MONTEGO BAY, St James — In the wake of recent accidents involving cruise ships, Minister of Transport, Works and Housing, Dr Omar Davies is concerned about Jamaica's level of preparedness to conduct mass rescue operations in the event of similar occurrences in local waters.
Noting that the world's two largest cruise liners call frequently at Jamaican ports, Dr Davies made reference to the January 2012 shipwreck of the Costa Concordia, which left 32 people dead in Italy.
"I am just thinking in Jamaica's case where we are visited on a regular basis by the two largest cruise liners what would be our action plan if either got into problems in Jamaican waters," Dr Davies said.
The transport minister articulated the need for an integrated Caribbean approach towards tackling the issue of mass rescue operations from distressed cruise vessels.
"With the recent events involving the Costa Concordia in Italy, steps should also be taken to look at a regional framework for mass rescue operations from cruise ships which are in distress," Dr Davies argued.
"In our attempts to comply with the various IMO Instruments governing the safety of shipping, pollution prevention and the competence of seafarers, many of our independent States and territories have faced significant human and financial resources challenges," Dr Davies added.
He was speaking on Friday at the the International Maritime Organisation (IMO) high level symposium held at the Iberostar Beach Hotel in St James.
The symposium was hosted by the Maritime Authority of Jamaica (MAJ), a signatory to the various conventions promulgated by the IMO.
The event attracted participants from 20 countries across the Caribbean Rrgion.
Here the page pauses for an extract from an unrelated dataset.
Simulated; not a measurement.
{"formula": "BaSrHg4", "space_group": "P6/mmm", "property": "relaxed structure and formation energy", "method": {"name": "r²SCAN", "program": "our DFT code", "known_error": "On alloys and other crystals with few anions or none in our tests, it missed measured formation enthalpies by 0.05 eV per atom and volumes by 1.5% on average. Its competing phases and elements may have used any of our builds. Put on one zero, their energies agreed within 0.13 meV per atom in nine of ten, but about one magnetic run in fifty ended in another state."}, "notes": ["A learned potential took the relaxation's first steps, and DFT finished it. No distortion of lower symmetry was looked for, except any that an order of spins or orbitals brings, so the crystal may be unstable against one.", "The values with spin–orbit coupling rest on a further run, with no atom moved. All the others leave it out. In our tests on six compounds, our DFT code and VASP differed by 0.01 eV per atom on average in the coupling's effect on the formation energy.", "The hull is built from a list of measured and predicted phases of these elements, in the same method. Most of those were relaxed by a learned potential and then loosely by DFT, which in a few left the potential's cell as it was.", "The states at the Fermi level are averaged over about 0.1 eV."], "values": {"formation_energy_eV_per_atom": -0.572, "energy_above_hull_meV_per_atom": 0, "cohesive_energy_eV_per_atom": 1.52, "band_gap_eV": 0.0, "states_at_fermi_level_per_eV_per_atom": 0.73, "unenhanced_sommerfeld_coefficient_mJ_per_K2_per_mol_of_atoms": 1.73, "density_g_per_cm3": 9.3, "volume_Å3_per_atom": 30.58, "magnetic_order": "none", "formation_energy_with_spin_orbit_eV_per_atom": -0.631, "band_gap_with_spin_orbit_eV": 0.0, "states_at_fermi_level_with_spin_orbit_per_eV_per_atom": 0.73, "dimensions_of_bonding": 3, "is_polar": false, "nearest_neighbours_Å": {"Hg–Hg": 2.94, "Sr–Hg": 3.48, "Ba–Hg": 3.68}, "neighbours": {"Ba": "12 Hg at 3.68 Å and 2 Sr at 4.09 Å", "Sr": "12 Hg at 3.48 Å and 2 Ba at 4.09 Å", "Hg": "3 Hg at 2.94 Å, 3 Sr at 3.48 Å and 3 Ba at 3.68 Å"}, "lowest_mixture_of_other_formulas": [{"formula": "BaHg2", "space_group": "P6/mmm", "share_of_atoms": 0.5, "formation_energy_eV_per_atom": -0.583, "structure_is_from": "the Materials Project"}, {"formula": "SrHg2", "space_group": "P6/mmm", "share_of_atoms": 0.5, "formation_energy_eV_per_atom": -0.559, "structure_is_from": "the Materials Project"}], "energy_above_that_mixture_meV_per_atom": -1}, "structure": {"cell": {"a": 5.091, "c": 8.176}, "sites": [["Ba", "1a", 0, 0, 0], ["Sr", "1b", 0, 0, 0.5], ["Hg", "4h", "1/3", "2/3", 0.2712]], "relaxed_in": "r²SCAN", "before_relaxation": {"source": "a guess, made by putting other elements into another crystal's structure, and relaxing or resizing it with learned potentials", "space_group": "P6/mmm", "cell": {"a": 5.123, "c": 8.096}, "sites": [["Ba", "1a", 0, 0, 0], ["Sr", "1b", 0, 0, 0.5], ["Hg", "4h", "1/3", "2/3", 0.276]]}}, "notes_on_the_results": {"notes": ["The formation energy is relative to bcc Ba, fcc Sr (ferromagnetic in r²SCAN, unlike the real metal; the moments lower that metal by about 8 meV per Sr atom) and solid Hg.", "Learned potentials relaxed some other structures of this formula and put them higher, and DFT didn't calculate them, so one may still be lower. The nearest is in space group Imm2, and is estimated to lie about 10 meV per atom higher.", "The relaxed crystal is itself among the listed phases, one built by analogy with a form of BaCaHg₄.", "No lower state came from starting with parallel spins. The first, coarse run had moments, which died in the relaxation."]}, "run_times": {"relaxation_and_ground_state": ["The learned potential PET-MAD, first guess at the structure, which DFT may not use (6 atoms): 13 s on 4 vCPUs (AMD EPYC).", "Our DFT code, r²SCAN single point, 5 runs (6 atoms): from 11 s (75 k-points, spin-polarised) to 41 s (600 k-points) on 4 vCPUs (Intel Xeon), summing to 1.9 min.", "Our DFT code, r²SCAN relaxation, 2 runs (6 atoms, 320 k-points, spin-polarised, 5 steps): 18 to 19 s each on 16 vCPUs (Intel Xeon).", "Our DFT code, r²SCAN single point with band energies (6 atoms, 320 k-points, bands at 125 k-points): 37 s on 4 vCPUs (Intel Xeon).", "Our DFT code, r²SCAN single point with density of states (6 atoms, 144 k-points, 1,152-point k-mesh for the density of states): 15 s on 4 vCPUs (Intel Xeon).", "Our DFT code, r²SCAN+SOC single point with density of states (6 atoms, 144 k-points, 1,152-point k-mesh for the density of states): 15 s on 16 vCPUs (Intel Xeon).", "Together these used 26 vCPU-minutes."]}}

The delegates gathered in Jamaica from February 19-22 to discuss critical developments that will affect these countries' reputations as responsible maritime states.
Among the issues discussed were piracy, standards for the disposal of ship generated garbage and ballast water management.
Permanent Secretary in the Ministry of Transport, Works and Housing, Audrey Sewell, in a prepared statement, said that "although we have come a long way in regulating maritime safety, security and environment" there is much more work to be done.
"We still have more work ahead of us, and this work has more often to do with vigilance and observance of the rules rather than the requirements of new standards," read a portion of the statement presented by Claudia Grant, Deputy Director General of the Maritime Authority of Jamaica.
Sewell stressed the importance of the Maritime Labour Convention, touted as the "seafarers bill of rights" and other key international Conventions of the IMO.
"We have to protect these interests with the same vigour that we seek economic gains from direct commercial maritime activities. They are just as critical, even more critical in some cases, as an accident at sea which may have devastating effects such as the discharge of fuel in our marine environment, loss of lives and property with far reaching implications both for the shore-side and sea, and for us in the region that rely so heavily on the sea for trade, recreation, tourism, and other economic activities".